▸ WHAT YOU WILL DO:
1 - According to the text on the Anton Wilhelm Amo art project, how many international artists and groups were invited to respond to his philosophical thought?
2 - Please list every artist who is named in the text on the Anton Wilhelm Amo art project as contributing to it.

16 international artists and groups were invited to respond to the philosophical thought of Anton Wilhelm Amo in largely newly produced works. Curatorially, the project charts a trajectory primarily on and around his philosophical and legal proposals in relation to the thing-in-itself, the living body and soul discourse, the legal rights of people of African origin in the 18th century as much as today, the politics of naming, as well as engage with more complexe narrations of the history of the Enlightenment project. All these being issues that Prof. Amo tackled in his academic writings.

THE FACULTY OF SENSING – Thinking With, Through, and by Anton Wilhelm Amo is not a philosophy thesis. It is an art project. It is a journey, an investigation into that which has been, that which once was, that which could have been – an approach to the work and life of Anton Wilhelm Rudolph Amo Afer Guinea. In reality, in imagination, and in speculation.

By questioning the environment Anton Wilhelm Amo grew up in and spaces that we still share with him today, Akinbode Akinbiyi embarked on a journey through the region to conduct a photographic search for vestigial remains.

Adama Delphine Fawundu shares this interest in trans-historical connections, working with water as the connecting element that flows through a spatial installation composed of photographs, videos, and an artist book. Following Anton Wilhelm Amo’s theory that it is only the living organic body that can feel and that the soul cannot, Kitso Lynn Lelliott has created a videographic portrait of environments from Amo’s life journey in Ghana and Germany. A second chapter tackles the shortcomings of re-enacting from a position of absence. Starting with targeted interrogations that flank the exhibition’s spatial course, Anna Dasović focuses on the empty spaces and deliberate omissions that have shaped Amo’s biography and perception of his work, questioning thereby the prevailing criteria of canonization.

▸ PROVIDED MATERIAL:
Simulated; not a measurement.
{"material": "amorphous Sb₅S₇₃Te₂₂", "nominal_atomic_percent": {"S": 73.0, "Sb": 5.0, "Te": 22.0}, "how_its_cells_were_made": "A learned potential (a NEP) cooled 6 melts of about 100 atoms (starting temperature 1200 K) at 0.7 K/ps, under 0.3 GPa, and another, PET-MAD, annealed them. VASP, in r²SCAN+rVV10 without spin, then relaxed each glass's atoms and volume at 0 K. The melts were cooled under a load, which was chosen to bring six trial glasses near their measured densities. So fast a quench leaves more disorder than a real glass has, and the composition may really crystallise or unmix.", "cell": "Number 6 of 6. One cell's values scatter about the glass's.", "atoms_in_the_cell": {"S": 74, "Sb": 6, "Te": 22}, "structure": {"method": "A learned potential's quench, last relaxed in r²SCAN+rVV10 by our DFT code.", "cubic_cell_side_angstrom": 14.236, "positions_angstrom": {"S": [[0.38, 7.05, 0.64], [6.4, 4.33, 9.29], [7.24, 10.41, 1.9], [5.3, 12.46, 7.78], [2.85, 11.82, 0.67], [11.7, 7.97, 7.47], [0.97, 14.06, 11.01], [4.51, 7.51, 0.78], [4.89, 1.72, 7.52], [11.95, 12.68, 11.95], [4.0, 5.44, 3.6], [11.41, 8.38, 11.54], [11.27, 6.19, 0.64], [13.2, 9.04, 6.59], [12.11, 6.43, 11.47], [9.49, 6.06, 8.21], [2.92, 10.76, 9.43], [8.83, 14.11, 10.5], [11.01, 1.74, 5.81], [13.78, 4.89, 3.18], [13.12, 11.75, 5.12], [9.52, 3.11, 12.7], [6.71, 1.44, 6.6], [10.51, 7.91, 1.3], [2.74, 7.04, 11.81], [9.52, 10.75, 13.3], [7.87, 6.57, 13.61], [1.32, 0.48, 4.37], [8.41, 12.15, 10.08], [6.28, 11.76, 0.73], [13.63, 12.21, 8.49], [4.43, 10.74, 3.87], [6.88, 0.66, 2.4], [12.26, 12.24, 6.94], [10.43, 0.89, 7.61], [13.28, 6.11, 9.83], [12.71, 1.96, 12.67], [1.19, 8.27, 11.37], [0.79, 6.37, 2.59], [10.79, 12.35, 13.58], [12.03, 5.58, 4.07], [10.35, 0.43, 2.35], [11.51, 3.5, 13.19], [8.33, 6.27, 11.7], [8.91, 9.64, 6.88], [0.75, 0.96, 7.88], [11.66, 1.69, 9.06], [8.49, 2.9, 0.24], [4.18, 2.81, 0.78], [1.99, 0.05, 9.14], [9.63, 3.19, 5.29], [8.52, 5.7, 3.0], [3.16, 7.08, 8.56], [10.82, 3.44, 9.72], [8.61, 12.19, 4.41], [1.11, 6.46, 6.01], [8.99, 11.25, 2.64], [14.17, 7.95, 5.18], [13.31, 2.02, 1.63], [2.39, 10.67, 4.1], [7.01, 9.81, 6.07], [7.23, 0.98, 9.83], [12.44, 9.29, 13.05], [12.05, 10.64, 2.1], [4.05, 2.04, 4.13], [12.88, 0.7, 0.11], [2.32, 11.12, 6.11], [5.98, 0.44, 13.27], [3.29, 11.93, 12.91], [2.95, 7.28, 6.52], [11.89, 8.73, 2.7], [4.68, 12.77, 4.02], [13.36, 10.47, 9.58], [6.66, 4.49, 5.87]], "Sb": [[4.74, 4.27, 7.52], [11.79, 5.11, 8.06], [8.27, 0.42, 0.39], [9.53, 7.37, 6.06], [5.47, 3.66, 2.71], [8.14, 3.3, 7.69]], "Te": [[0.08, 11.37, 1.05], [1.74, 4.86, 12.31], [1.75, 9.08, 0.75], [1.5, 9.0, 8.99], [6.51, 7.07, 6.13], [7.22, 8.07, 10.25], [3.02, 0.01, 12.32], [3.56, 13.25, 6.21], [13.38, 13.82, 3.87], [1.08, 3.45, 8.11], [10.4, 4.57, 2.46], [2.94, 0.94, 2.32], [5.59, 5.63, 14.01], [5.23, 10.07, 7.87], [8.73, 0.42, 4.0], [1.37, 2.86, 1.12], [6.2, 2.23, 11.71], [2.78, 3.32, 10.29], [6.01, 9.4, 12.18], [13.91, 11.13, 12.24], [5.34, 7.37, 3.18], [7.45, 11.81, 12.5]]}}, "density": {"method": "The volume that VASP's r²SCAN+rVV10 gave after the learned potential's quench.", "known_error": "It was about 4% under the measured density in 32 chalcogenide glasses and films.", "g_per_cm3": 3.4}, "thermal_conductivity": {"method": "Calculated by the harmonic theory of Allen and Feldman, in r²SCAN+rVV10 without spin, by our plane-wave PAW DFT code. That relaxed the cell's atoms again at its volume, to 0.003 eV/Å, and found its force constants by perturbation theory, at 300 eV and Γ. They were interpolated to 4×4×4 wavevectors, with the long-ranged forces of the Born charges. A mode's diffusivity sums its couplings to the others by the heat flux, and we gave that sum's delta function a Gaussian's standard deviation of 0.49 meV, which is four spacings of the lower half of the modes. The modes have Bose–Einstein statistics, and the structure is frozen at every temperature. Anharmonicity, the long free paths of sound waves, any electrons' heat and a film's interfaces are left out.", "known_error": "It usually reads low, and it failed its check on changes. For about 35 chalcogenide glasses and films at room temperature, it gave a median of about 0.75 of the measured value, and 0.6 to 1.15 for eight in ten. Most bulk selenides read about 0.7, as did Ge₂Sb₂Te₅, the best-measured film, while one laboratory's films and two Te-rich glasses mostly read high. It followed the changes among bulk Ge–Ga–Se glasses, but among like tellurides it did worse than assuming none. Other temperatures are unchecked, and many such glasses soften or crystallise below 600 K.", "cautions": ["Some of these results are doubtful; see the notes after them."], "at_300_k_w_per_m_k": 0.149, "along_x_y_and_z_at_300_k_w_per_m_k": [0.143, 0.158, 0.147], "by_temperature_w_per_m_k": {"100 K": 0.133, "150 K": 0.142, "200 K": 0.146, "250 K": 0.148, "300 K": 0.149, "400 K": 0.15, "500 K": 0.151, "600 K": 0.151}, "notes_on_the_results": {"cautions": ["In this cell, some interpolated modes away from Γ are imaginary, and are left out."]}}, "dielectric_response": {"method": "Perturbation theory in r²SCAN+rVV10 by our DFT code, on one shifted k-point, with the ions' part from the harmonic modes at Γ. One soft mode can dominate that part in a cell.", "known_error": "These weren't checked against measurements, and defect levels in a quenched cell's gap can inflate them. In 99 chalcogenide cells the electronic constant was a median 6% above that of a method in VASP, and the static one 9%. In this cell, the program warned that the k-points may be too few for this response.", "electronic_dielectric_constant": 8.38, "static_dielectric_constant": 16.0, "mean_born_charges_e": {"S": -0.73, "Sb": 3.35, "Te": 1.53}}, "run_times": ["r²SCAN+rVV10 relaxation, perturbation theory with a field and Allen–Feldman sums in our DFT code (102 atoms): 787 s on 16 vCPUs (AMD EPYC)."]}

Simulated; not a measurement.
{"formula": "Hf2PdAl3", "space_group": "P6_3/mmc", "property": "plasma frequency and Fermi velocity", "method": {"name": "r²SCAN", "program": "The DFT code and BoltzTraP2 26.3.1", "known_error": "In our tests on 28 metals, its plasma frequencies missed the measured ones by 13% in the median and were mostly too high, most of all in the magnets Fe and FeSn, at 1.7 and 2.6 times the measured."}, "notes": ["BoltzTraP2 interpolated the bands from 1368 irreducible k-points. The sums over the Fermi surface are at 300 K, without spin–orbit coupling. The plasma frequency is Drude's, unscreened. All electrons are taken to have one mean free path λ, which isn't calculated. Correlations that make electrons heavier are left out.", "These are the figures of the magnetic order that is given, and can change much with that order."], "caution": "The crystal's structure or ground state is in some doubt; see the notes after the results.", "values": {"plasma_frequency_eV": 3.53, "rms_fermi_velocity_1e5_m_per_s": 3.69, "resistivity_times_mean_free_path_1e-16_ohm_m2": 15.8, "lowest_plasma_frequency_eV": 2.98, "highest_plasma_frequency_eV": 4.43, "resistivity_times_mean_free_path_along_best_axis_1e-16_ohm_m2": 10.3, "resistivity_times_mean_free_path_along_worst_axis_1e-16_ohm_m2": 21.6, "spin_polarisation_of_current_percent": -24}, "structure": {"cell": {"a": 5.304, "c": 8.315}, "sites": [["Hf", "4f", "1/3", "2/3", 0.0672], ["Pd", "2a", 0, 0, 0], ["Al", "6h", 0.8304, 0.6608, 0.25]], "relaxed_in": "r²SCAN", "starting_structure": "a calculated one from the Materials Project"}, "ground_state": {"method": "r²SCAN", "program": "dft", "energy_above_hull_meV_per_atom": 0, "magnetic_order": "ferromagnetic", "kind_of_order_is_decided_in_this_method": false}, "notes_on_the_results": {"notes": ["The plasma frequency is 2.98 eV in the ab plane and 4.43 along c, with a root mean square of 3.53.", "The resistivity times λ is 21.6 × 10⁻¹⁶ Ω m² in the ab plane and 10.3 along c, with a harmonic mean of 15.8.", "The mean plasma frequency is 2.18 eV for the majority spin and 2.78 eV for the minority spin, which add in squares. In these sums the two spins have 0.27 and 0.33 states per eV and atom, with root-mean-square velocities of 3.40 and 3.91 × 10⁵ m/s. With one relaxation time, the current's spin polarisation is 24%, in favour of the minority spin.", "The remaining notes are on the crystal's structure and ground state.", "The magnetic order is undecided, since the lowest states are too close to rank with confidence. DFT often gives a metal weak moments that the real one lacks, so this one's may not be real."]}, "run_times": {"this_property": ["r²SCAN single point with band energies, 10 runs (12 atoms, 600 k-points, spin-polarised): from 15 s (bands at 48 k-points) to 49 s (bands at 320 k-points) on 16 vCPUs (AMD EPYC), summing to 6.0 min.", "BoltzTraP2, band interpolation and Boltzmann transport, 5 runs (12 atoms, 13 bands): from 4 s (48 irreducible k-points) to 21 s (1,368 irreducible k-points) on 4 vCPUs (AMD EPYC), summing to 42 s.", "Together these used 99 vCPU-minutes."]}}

▸ ANSWERS FOR THIS EXERCISE:
1 - 16

2 - Akinbode Akinbiyi, Adama Delphine Fawundu, Kitso Lynn Lelliott, Anna Dasović